Elena never doubted her desire to work with kids with special needs. When she isn’t studying, she enjoys playing the guitar and trumpet, canoeing, and spending time with friends.

Elena prepares for teaching special needs

At six years old, Elena found her calling. She and a girl with autism were playing outside when a young boy started throwing wood chips at her friend. Elena felt furious and stood up for her by punching him in the face.

“I was upset,” she said. “I had never been afraid of different things, so I couldn’t understand why he was being mean for no reason; so I slugged him.”

Elena said she’d never condone violence as a solution, but she is glad she realized her desire to advocate for children with disabilities.

In middle school, she joined Best Buddies, a program that pairs students with kids with special needs, which further enforced her desire to teach.

“People told me it’s important to be dedicated when working with special needs,” she said. “And since I found such a love for it, I felt it was my responsibility to help out with it.”

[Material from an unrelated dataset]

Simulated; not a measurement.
{"formula": "Sr2Ni16Al", "space_group": "R3m", "property": "orbital make-up of the electronic states", "method": {"name": "r²SCAN, with Löwdin's projections of the states", "program": "our DFT code", "known_error": "In our tests on 61 crystals, our DFT code and VASP agreed within 0.05 eV on a centre and 1 point on a share nine times in ten, but another choice of orbitals often changes a share by 10 to 60% of itself, and typically moves a centre by 0.1 eV, or by 0.3 for an early metal's d and 0.7 for a metal's p."}, "notes": ["Our DFT code projects the states on free atoms' orbitals, made orthogonal by Löwdin's method, and our own script averages over energy, so counts and shares are approximate.", "A shell's centre is the mean energy of the middle 80% of its filled states, over all its element's atoms, and its marks are the means around their 10% and 90% points. Its count includes its share of the bonds, so a formally empty shell has one too.", "Energies are from the Fermi level, and states are counted down to −12 eV, or −17 for Al 3p. A shell may have gaps between its marks, so its centre is a mean and needn't be a level. Weight in a distant band can pull a mark far out, and the centre too.", "Densities of states are of both spins, and are converged to about 5%, except beside narrow peaks and in dips. Those at the Fermi level are averaged over about 0.1 eV, so beside a steep edge they take in its tail.", "The rest of the states lies in shells that aren't named, such as most elements' outer s, or in no orbital, as between the atoms. Most metals' empty p shells aren't projected on, so their neighbours' counts and shares take in part of that weight.", "The empty d shell of Sr is projected on for the shares, and not for the counts.", "The d shell of Sr is wide enough to take in part of the neighbours' states, so its weight at the Fermi level can be too high.", "The remaining notes are on the crystal's structure and ground state.", "r²SCAN can give a metal moments that are too large, or that the real one lacks, and can choose the wrong order."], "structure": {"cell": {"a": 8.384, "c": 12.117}, "sites": [["Sr", "3a", 0, 0, 0], ["Sr", "3a", 0, 0, 0.3052], ["Ni", "3a", 0, 0, 0.5522], ["Ni", "9b", 0.1614, 0.8386, 0.8261], ["Ni", "9b", 0.1672, 0.8328, 0.4833], ["Ni", "9b", 0.1714, 0.8286, 0.1391], ["Ni", "18c", -0.0004, 0.2859, 0.649], ["Al", "3a", 0, 0, 0.7426]], "relaxed_in": "r²SCAN", "starting_structure": "a calculated one from the Alexandria database"}, "values": {"filled_shells": {"Ni 3d": {"electrons_per_atom": 8.9, "centre_eV": -2.03, "lower_mark_eV": -3.8, "upper_mark_eV": -0.6}, "Al 3p": {"electrons_per_atom": 2.5, "centre_eV": -4.48, "lower_mark_eV": -6.8, "upper_mark_eV": -1.8}}, "states_at_the_fermi_level_per_eV_per_atom": 0.99, "mean_states_per_eV_per_atom_in_ranges_from_the_fermi_level": {"−1.5 to 0 eV": 1.97, "−0.3 to 0 eV": 1.02, "0 to 0.3 eV": 0.9, "0 to 1.5 eV": 0.56}, "shares_at_the_fermi_level_percent": {"Ni 3d": 88, "Sr 4d": 2, "Al 3p": 1, "the rest": 9}, "states_at_the_fermi_level_per_eV_per_atom_of_its_element": {"Sr 4d": 0.19, "Ni 3d": 1.03, "Al 3p": 0.18}}, "ground_state": {"method": "r²SCAN", "program": "our DFT code", "energy_above_hull_meV_per_atom": 52, "magnetic_order": "ferromagnetic"}, "notes_on_the_results": {"notes": ["Within 1.5 eV of the Fermi level the density of states, per eV and atom and averaged over about 0.1 eV, is highest (2.79) at −1.15 eV. Within 1.5 eV of the Fermi level it is lowest (0.33) at +1.30 eV."]}, "run_times": {"this_property": ["Our DFT code, r²SCAN single point with density of states, 2 runs (19 atoms, 6×6×6 k-mesh, 11×11×11 k-mesh for the density of states, spin-polarised): 4.1 to 6.3 min each on 16 vCPUs.", "Of these, the runs added for the analysis of the shells (methods run: r²SCAN) used 1.7 vCPU-hours.", "Of these, the runs added for the analysis of the Fermi level (methods run: r²SCAN) used 66 vCPU-minutes.", "A calculation may also rest on runs that weren't added for it."]}}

Now, in college, Elena focuses on preparing herself for her future career. She has endorsements in ESL, reading, and special education, and hopes to spend her Block II practicum in a special needs classroom. She also participates in other on-campus activities that balance her college experience.

“I look at college as the time to do things to round me out,” she said. “I’m going to work with kids with special needs for the rest of my life. Right now is about preparing me to do that.”

Although it’s not an education-driven activity, Elena plays trumpet for various campus organizations. She enjoys it, but she also believes music will play a role in her future career.

“I want to incorporate music into my classroom,” she said. “Regardless who you are as a person, we all understand music in some way. It’s powerful in communication, and I feel it’s a great way to help people see what they have in common.”

In the future, Elena doesn’t care about the location of her classroom. She simply wants to go where her skills can be utilized.

“I want to go where they really need special ed. instructors,” she said. “Somewhere they need creative and innovative teachers. I’m up for a challenge.”